Managed to do now a proper bisecting. Attached the report consisting of the git bisect finding and the bisect log leading up to that point.
Created attachment 588276 [details]
Now, let's see if reverting that commit on 19.0.8 will produce a working Mesa.
> git checkout mesa-19.0.8
> git revert --no-edit 9176703788c66de8287c6224650b1ff8d4238126
Then build and test like when you are bisecting.
(In reply to Matt Turner from comment #31)
> Now, let's see if reverting that commit on 19.0.8 will produce a working
> > git checkout mesa-19.0.8
One more thing. Right here, when you're on 19.0.8 and before you revert the commit, it's probably a good idea to double check that Mesa is broken. So, compile and test at this point and confirm that it doesn't work.
> > git revert --no-edit 9176703788c66de8287c6224650b1ff8d4238126
> Then build and test like when you are bisecting.
Then here, after the revert, your testing will tell you (if this commit is the culprit) that it is definitely at fault.
1) Check mesa-19.0.8 if it fails: Yes, bug is present
2) Check after reverting commit it works: Yes, bug no more present after reverting commit.
Great.
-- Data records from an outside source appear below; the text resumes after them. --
K$_2$MnBr$_6$ (P2$_1$/c) was studied in ML-r2SCAN+U+rVV10, where its predicted electronic band gap equals 0.48 eV. Within ML-r2SCAN, Lu$_{10}$Sn$_4$N$_3$ (I4/mmm) is found to have a predicted electronic band gap of 0.00 eV. Within ML-r2SCAN, C$_{14}$H$_{19}$CrNO$_2$S$_2$ (P-1) is found to have a predicted electronic band gap of 2.23 eV. Within ML-r2SCAN, Ti$_3$Pd$_2$Ru$_2$ (R-3m) is found to have a predicted electronic band gap of 0.00 eV.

Compound & Space group & Method & WF [eV] \\
\hline
La₃Co(111) & P4₂/n, tetragonal & ML-r²SCAN & 2.74 \\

ML-DFT (r2SCAN) predicts that ZnS (001) with a TiCr₂ overlayer has a γ_int of 0.22 J m⁻².
ML-DFT (r2SCAN) gives HfMo2 on AlGaN2(000-1) a γ_int of -0.52 J m⁻².
ML-DFT (r2SCAN) predicts that GaAs (001) with a ZrAl₃ overlayer has a γ_int of 0.82 J m⁻².
ML-DFT (r2SCAN) predicts that Sc3In on ZnTe(001) has a γ_int of -0.71 J m⁻².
Approximate values from a learned model for known or invented materials (not first-principles results)

Hf2Ti3Re2C5 (space group R-3m) / ML-DFT (r2SCAN) / cohesive energy with SOC 7.33 eV per atom
monoclinic Mg3Cr4NiSe12S4 (space group P2/m, #10) / ML-r2SCAN+rVV10 / cohesive energy with SOC 3.64 eV per atom
BaCaNi4 (space group F-43m) / ML-DFT (r2SCAN) / cohesive energy with SOC 3.69 eV per atom
orthorhombic Al8Cd2GaGe2As13 (space group F222, #22) / ML-r2SCAN+rVV10 / cohesive energy with SOC 3.61 eV per atom
monoclinic Pd6Sn2S (space group P2/m, #10) / ML-DFT (r2SCAN) / cohesive energy with SOC 4.16 eV per atom
monoclinic RbSbBr6 (space group C2/m, #12) / ML-r2SCAN+rVV10 / cohesive energy with SOC 2.31 eV per atom
tetragonal La3Ta2Co4NiIr (space group P4/m, #83) / ML-DFT (r2SCAN) / cohesive energy with SOC 5.29 eV per atom
hexagonal Zr5InCu3 (space group P63/mcm, #193) / ML-DFT (r2SCAN) / cohesive energy with SOC 4.82 eV per atom
HfNiSb4Pt9N9 (space group P4/mmm) / ML-DFT (r2SCAN) / cohesive energy with SOC 4.71 eV per atom
tetragonal Y7Ta14Co28Os3Rh (space group I4/mmm, #139) / ML-DFT (r2SCAN) / cohesive energy with SOC 5.78 eV per atom
hexagonal Mn7Ga7Pt17Rh35 (space group P-62m, #189) / ML-DFT (r2SCAN) / cohesive energy with SOC 5.06 eV per atom
Zr5TiZn4 (space group P4/mmm) / ML-DFT (r2SCAN) / cohesive energy with SOC 4.10 eV per atom
orthorhombic BaPtB4 (space group Immm, #71) / ML-DFT (r2SCAN) / cohesive energy with SOC 5.69 eV per atom
tetragonal SrPt2Zn (space group P42/mmc, #131) / ML-DFT (r2SCAN) / cohesive energy with SOC 4.12 eV per atom
tetragonal Sc2PtZn (space group P4/mmm, #123) / ML-DFT (r2SCAN) / cohesive energy with SOC 4.55 eV per atom
hexagonal Ge6AgSn2 (space group P-62m, #189) / ML-DFT (r2SCAN) / cohesive energy with SOC 3.29 eV per atom
orthorhombic NaPt2Zn (space group Cmmm, #65) / ML-DFT (r2SCAN) / cohesive energy with SOC 3.56 eV per atom
trigonal Ba24Ca5LaMg3Pd6 (space group P-31m, #162) / ML-DFT (r2SCAN) / cohesive energy with SOC 2.58 eV per atom
orthorhombic Rh6Zn5Ga (space group Cmmm, #65) / ML-DFT (r2SCAN) / cohesive energy with SOC 3.99 eV per atom
tetragonal RhAuSn4 (space group P4/mmm, #123) / ML-DFT (r2SCAN) / cohesive energy with SOC 3.71 eV per atom
hexagonal LaYIn4 (space group P6/mmm, #191) / ML-DFT (r2SCAN) / cohesive energy with SOC 3.45 eV per atom
monoclinic Nb2Pd8Au (space group Cm, #8) / ML-DFT (r2SCAN) / cohesive energy with SOC 4.85 eV per atom
orthorhombic Ca11MgSb9 (space group Iba2, #45) / ML-r2SCAN+rVV10 / cohesive energy with SOC 3.61 eV per atom
monoclinic Li5SnP3 (space group P21/c, #14) / ML-DFT (r2SCAN) / cohesive energy with SOC 3.03 eV per atom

I'll post on the FDO bug and see if we can get some progress there.
Are you not seeing the FDO bug emails? Marek (the AMD developer) needs info on how to reproduce the bug.
Sorry, I was looking on this list here.
I want to do a final comment here for people stumbling across this ticket at a later time by googling. The issue is not solved. If you have a similar issue please amend to the upstream bug ticket.